X. Consider no work perfect over which you have not once sat from evening to broad daylight.

XI. Do not write the conclusion of a work in your familiar study. You would not find the necessary courage there.

XII. Stages of composition: idea—style—writing. The value of the fair copy is that in producing it you confine attention to calligraphy. The idea kills inspiration; style fetters the idea; writing pays off style.

XIII. The work is the death mask of its conception.

[from One-Way Street]

The Hum and Buzz of Implication

You pound out a sentence. The sentence sounds an echo. Do not explain, describe, or narrate the echo––it is sounding already. Sound another. Measure the relation of harmony or dissonance. Keep the hum and buzz of implication (Lionel Trilling’s phrase) alive.

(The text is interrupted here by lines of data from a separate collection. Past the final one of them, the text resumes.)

Computed values

HSE06@PBE predicts that a 2D slab of 2H-Te₂W (space group P6₃/mmc) (4 layers) has an EA of 3.4 eV.
TPSS predicts that the (001) β-NOTa surface (5.2 Å film) has an EA of 4.4 eV.
PBE+D3(BJ) predicts that a 2D slab of NbO₂ (space group P6₃/mmc) (3 layers) has a D(E) averaged from about 0.2 eV below to about 0.2 eV above EF of 0.775 states/eV per atom.
DFT-PBE gives the (112̄0) wurtzite CdS surface (8.4 Å film) an EA of 4.3 eV. As measured, CdS (P63mc) has an electron affinity of 4.5 eV.
DFT-PBEsol predicts that the (112̄0) Cd₂S₅Zn₃ surface (space group R3m) (3.9 Å film) has a specific surface energy of 0.3 J m⁻².
DFT (LDA) predicts that a neutral hydrogen interstitial in Mo₂Se₃Te (space group P3m1) (24-atom cell) (remark: doubtful) has a net μ_spin per cell of 0.156 Bohr magnetons and a highest spin moment of any atom of 0.043 Bohr magnetons.
DFT-PBEsol predicts that substitutional scandium on the titanium site in FeB-type BTi (1 in 16) has a substitution energy E_sub of 1.1 eV.
DFT-PBE predicts that LaO₄Ta (space group Cmc2₁) has a cell parameter a of 3.974 angstrom, a unit cell dimension b of 14.96 angstrom, a unit-cell parameter c of 5.668 angstrom, a ρ of 7.564 g/cm^3, an average nearest-neighbor distance of 2.039 angstrom and a minimum atomic pair distance r_min of 1.924 angstrom. As measured, it has a = 3.946, b = 14.706, c = 5.664 Å (diffraction, on the paper's own axes).
DFT (r2SCAN) predicts that LaSe₂Y (space group P4/mmm) has an average volume per atom of 26 Å³/atom.
PET-OMat-S (machine-learned potential) predicts that substitutional chlorine on the tellurium site (site 2 of 5) in GeSb₂SnTe₅ (space group Cm) (1 in 20) has a substitution energy E_sub of -1.2 eV.
DFT-PBEsol gives the (112̄0) rhombohedral GeSe surface (7.8 Å film) an average nearest-neighbor distance of 2.572 angstrom, a slab thickness between the outermost nuclei of 5.852 angstrom and a minimum atomic pair distance r_min of 2.545 angstrom.
DFT-PBEsol predicts that MgO₃S₂Zn₄ (space group Cm) has a bulk elastic modulus of 105 GPa.
DFT-PBEsol predicts that the (112̄0) C₂SiW surface (space group R3m) (7.7 Å film) has an electron work function of 4.7 eV.
DFT-PBEsol predicts that the (101̄0) CoNi surface (space group R3̄m) (3.5 Å film) has an electron work function of 4.8 eV.
SevenNet-0 (machine-learned potential) gives the (11-20) surface of GaAlO3 (space group R-3) (4.9 Å film) a specific surface energy of 1.4 J m⁻².
MACE-MPA-0 (machine-learned potential) gives SnPbSe2 (space group P4/mmm) (remark: doubtful: the cell and its end members may not have kept one structure) a ΔH_mix relative to PbSe (Fm3̄m) and SnSe (Fm3̄m) of 5.680 meV atom⁻¹.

Aim for the Chopping Block

Who will teach me to write? a reader wanted to know.

The page, the page, that eternal blackness, the blackness of eternity which you cover slowly, affirming time’s scrawl as a right and your daring as necessity; the page, which you cover woodenly, ruining it, but asserting your freedom and power to act, acknowledging that you ruining everything you touch but touching nevertheless, because acting is better than being here in mere opacity; the page, which you cover slowly with the crabbed thread of your gut; the page in the purity of its possibilities; the page of your death, against which you pit such flawed excellences as you can muster with all your life’s strength: the page will teach you how to write. There is another way of saying this.

Aim for the chopping block. If you aim for the wood, you will have nothing. Aim past the wood, aim through the wood; aim for the chopping block.